Exercise ▸
Using the blog post about VMWorld 2009, decide whether each statement agrees with it. For each one, reply yes or no and quote the deciding words exactly.
(a) The conference takes place in San Francisco.
(b) The writer personally supports holding the European and US events back-to-back.
(c) The writer describes Storage DRS as a feature more than as a new product.
START Exercise text
It is less than 1 month to VMWorld 2009 in the Moscone Center in San Francisco (August 31-September 3, 2009). A great conference to start with, and picking up more and more momentum as we draw closer.
This is the main Virtualization Event of the year, and the only one for another 14 months - seeing that VMware has decided to "consolidate" the European and US events back-to-back, which I personally think is not a good idea (but enough has been said on the blogosphere about this subject)
What I would like to discuss is what we can expect at this conference. vSphere was released less than 3 months ago - and the latest family of product, including AppSpeed, Lab Manager, and Chargeback were announced just 3 weeks ago.
Speculation from Sven Huisman about releasing vCenter for free was and interesting one that came up not long ago.
I will add some speculations of my own of one of the features that I think will be announced in the upcoming conference.
Well it is not actually a new product, but more of a feature that will be supported by at least two of the big Storage Vendors, EMC and NetApp.
I am talking about Storage DRS.
END Exercise text
START Source information
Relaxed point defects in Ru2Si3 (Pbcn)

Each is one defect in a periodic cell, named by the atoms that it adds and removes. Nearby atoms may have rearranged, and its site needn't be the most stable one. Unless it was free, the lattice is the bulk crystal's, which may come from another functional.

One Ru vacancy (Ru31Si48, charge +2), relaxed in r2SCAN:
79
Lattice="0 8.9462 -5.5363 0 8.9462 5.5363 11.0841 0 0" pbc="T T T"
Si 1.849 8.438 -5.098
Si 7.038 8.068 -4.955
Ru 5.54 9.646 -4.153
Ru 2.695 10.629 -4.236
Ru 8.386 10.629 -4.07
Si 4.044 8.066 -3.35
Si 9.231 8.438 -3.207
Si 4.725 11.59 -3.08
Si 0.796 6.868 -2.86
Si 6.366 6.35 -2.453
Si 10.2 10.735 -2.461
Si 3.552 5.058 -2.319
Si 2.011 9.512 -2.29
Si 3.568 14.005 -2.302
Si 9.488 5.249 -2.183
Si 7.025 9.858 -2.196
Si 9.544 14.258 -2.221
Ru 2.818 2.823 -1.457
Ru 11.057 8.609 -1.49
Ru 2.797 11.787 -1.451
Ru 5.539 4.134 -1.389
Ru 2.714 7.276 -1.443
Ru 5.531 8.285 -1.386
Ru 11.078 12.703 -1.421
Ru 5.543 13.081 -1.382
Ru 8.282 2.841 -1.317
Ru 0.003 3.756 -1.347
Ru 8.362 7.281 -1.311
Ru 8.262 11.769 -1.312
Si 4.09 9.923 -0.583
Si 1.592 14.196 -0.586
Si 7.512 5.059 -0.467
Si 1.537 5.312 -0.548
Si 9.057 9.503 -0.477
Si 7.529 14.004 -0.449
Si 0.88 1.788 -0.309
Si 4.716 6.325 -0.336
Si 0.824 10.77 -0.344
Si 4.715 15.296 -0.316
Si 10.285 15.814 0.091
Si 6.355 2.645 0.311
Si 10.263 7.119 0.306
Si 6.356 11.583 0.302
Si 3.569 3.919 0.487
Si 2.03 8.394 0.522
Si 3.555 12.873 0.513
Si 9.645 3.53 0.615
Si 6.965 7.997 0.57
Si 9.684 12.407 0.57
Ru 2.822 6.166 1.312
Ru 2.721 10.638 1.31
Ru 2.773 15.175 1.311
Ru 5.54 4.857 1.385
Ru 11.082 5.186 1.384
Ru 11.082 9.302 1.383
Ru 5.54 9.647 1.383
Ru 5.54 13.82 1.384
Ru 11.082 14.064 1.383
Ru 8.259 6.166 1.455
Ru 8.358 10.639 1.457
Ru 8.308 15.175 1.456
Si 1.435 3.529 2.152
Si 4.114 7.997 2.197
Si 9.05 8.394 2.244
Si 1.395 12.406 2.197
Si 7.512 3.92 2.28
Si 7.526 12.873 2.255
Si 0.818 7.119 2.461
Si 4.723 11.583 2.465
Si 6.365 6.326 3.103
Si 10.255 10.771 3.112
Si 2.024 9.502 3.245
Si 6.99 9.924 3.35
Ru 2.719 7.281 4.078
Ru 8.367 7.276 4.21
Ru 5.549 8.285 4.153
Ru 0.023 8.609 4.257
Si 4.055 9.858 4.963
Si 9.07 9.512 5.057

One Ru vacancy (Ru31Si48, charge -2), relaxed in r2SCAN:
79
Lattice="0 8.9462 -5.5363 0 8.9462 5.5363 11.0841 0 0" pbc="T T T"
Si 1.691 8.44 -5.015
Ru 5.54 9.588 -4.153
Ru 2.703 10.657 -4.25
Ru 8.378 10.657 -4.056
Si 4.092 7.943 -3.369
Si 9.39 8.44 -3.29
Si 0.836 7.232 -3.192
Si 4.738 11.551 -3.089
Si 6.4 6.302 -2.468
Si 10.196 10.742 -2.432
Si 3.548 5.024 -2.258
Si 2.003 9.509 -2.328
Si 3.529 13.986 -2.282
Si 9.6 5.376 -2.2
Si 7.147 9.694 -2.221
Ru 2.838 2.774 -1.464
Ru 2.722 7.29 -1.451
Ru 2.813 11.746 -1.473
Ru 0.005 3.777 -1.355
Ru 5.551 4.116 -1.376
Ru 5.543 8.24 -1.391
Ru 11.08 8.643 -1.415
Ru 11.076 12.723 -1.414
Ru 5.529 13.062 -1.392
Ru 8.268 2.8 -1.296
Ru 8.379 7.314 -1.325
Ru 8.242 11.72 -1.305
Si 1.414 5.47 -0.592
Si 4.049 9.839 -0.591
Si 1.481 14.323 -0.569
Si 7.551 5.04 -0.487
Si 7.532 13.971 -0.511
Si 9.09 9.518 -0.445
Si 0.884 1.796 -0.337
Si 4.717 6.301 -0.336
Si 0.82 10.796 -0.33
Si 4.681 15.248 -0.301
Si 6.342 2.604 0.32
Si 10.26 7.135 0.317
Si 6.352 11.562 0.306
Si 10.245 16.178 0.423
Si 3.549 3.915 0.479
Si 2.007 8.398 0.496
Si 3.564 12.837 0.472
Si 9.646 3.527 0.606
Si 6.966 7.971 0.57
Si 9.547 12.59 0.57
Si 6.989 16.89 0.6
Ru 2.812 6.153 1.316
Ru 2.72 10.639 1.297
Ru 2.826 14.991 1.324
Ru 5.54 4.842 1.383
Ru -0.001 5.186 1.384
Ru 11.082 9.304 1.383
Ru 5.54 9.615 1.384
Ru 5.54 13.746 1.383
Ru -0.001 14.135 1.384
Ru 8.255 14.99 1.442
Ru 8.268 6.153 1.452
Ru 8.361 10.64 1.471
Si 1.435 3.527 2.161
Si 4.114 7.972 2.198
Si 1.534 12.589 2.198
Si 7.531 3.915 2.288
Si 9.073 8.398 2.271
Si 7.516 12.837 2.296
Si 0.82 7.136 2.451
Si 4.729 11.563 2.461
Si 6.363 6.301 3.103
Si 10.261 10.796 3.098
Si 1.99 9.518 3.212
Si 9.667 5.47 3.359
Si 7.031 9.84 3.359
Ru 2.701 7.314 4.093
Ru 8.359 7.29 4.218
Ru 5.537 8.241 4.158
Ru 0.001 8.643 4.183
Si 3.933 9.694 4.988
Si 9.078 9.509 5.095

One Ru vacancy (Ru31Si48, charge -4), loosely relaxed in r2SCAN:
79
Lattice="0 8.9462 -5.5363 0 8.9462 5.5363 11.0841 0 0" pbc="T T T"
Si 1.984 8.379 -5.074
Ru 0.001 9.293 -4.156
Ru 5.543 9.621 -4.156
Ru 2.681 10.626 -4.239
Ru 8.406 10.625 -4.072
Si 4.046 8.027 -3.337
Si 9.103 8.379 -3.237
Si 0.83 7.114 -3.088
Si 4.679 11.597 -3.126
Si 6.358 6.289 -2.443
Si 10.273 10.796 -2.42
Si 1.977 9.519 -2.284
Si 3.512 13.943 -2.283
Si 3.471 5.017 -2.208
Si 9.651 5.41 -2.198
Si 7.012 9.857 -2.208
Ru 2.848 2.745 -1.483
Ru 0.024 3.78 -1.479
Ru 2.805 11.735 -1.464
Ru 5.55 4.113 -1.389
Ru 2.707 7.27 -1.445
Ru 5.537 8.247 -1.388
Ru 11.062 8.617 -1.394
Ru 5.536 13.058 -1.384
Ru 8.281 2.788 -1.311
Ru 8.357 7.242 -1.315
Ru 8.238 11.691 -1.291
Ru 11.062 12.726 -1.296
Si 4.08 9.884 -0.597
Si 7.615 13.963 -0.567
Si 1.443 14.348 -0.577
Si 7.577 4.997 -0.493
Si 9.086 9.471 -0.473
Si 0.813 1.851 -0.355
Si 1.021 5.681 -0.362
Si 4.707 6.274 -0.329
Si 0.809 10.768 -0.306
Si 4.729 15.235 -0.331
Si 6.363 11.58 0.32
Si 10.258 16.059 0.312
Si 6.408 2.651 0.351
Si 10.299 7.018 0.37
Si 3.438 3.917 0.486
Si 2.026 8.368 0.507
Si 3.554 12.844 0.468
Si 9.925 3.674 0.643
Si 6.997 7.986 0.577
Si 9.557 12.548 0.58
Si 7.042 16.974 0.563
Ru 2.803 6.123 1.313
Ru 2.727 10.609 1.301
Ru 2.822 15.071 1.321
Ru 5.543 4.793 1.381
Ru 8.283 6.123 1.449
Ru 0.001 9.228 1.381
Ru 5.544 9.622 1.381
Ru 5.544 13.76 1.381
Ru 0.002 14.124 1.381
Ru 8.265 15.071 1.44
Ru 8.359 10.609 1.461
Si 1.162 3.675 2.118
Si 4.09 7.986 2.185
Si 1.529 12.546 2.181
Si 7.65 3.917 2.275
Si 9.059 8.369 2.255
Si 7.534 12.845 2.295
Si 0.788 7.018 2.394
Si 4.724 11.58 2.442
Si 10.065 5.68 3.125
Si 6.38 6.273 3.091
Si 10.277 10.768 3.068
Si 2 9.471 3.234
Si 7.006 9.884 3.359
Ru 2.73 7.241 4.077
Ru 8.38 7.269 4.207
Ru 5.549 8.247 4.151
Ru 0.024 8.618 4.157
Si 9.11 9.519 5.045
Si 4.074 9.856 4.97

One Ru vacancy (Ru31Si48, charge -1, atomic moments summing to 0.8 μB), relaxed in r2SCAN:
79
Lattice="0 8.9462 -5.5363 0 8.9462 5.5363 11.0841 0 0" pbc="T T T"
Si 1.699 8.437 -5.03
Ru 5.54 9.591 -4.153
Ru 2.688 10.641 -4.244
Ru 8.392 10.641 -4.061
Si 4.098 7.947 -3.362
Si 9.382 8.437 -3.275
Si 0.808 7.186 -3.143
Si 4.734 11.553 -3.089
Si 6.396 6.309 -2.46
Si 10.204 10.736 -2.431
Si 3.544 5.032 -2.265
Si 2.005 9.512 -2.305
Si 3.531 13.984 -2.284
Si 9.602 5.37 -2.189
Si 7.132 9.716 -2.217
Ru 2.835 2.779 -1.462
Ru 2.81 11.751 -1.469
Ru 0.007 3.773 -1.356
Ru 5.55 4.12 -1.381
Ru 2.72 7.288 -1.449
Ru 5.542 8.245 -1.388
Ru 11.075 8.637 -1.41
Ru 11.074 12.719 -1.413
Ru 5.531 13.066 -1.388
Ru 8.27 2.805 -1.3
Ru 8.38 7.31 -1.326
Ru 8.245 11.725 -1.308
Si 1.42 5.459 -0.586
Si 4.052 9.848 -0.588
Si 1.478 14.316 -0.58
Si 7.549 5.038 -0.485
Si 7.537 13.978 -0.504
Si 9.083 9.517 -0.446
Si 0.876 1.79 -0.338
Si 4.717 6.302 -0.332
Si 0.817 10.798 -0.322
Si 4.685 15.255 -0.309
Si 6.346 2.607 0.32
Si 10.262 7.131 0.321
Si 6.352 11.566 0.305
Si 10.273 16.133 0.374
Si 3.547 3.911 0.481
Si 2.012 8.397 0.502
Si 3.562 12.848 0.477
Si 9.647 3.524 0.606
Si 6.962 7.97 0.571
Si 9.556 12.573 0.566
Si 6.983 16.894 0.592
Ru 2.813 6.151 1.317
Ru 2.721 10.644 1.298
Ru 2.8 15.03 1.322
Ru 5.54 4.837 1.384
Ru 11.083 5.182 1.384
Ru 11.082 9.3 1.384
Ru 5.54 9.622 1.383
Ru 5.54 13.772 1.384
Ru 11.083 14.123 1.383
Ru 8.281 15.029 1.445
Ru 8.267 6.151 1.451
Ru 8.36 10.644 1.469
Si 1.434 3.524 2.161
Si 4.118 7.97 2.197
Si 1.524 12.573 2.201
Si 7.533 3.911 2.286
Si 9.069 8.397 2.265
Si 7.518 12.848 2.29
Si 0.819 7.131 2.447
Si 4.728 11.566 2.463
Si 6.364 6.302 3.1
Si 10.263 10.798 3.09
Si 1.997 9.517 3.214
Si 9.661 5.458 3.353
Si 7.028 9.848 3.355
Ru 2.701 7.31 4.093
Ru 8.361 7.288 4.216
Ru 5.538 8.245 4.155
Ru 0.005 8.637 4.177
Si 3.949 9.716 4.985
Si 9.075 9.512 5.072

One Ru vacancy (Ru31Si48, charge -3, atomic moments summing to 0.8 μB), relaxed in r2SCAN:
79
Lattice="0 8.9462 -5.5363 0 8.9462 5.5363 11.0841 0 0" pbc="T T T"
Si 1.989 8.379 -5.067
END Source information
Written solution ▸
(a) Yes: "VMWorld 2009 in the Moscone Center in San Francisco"
(b) No: "which I personally think is not a good idea"
(c) Yes: "it is not actually a new product, but more of a feature"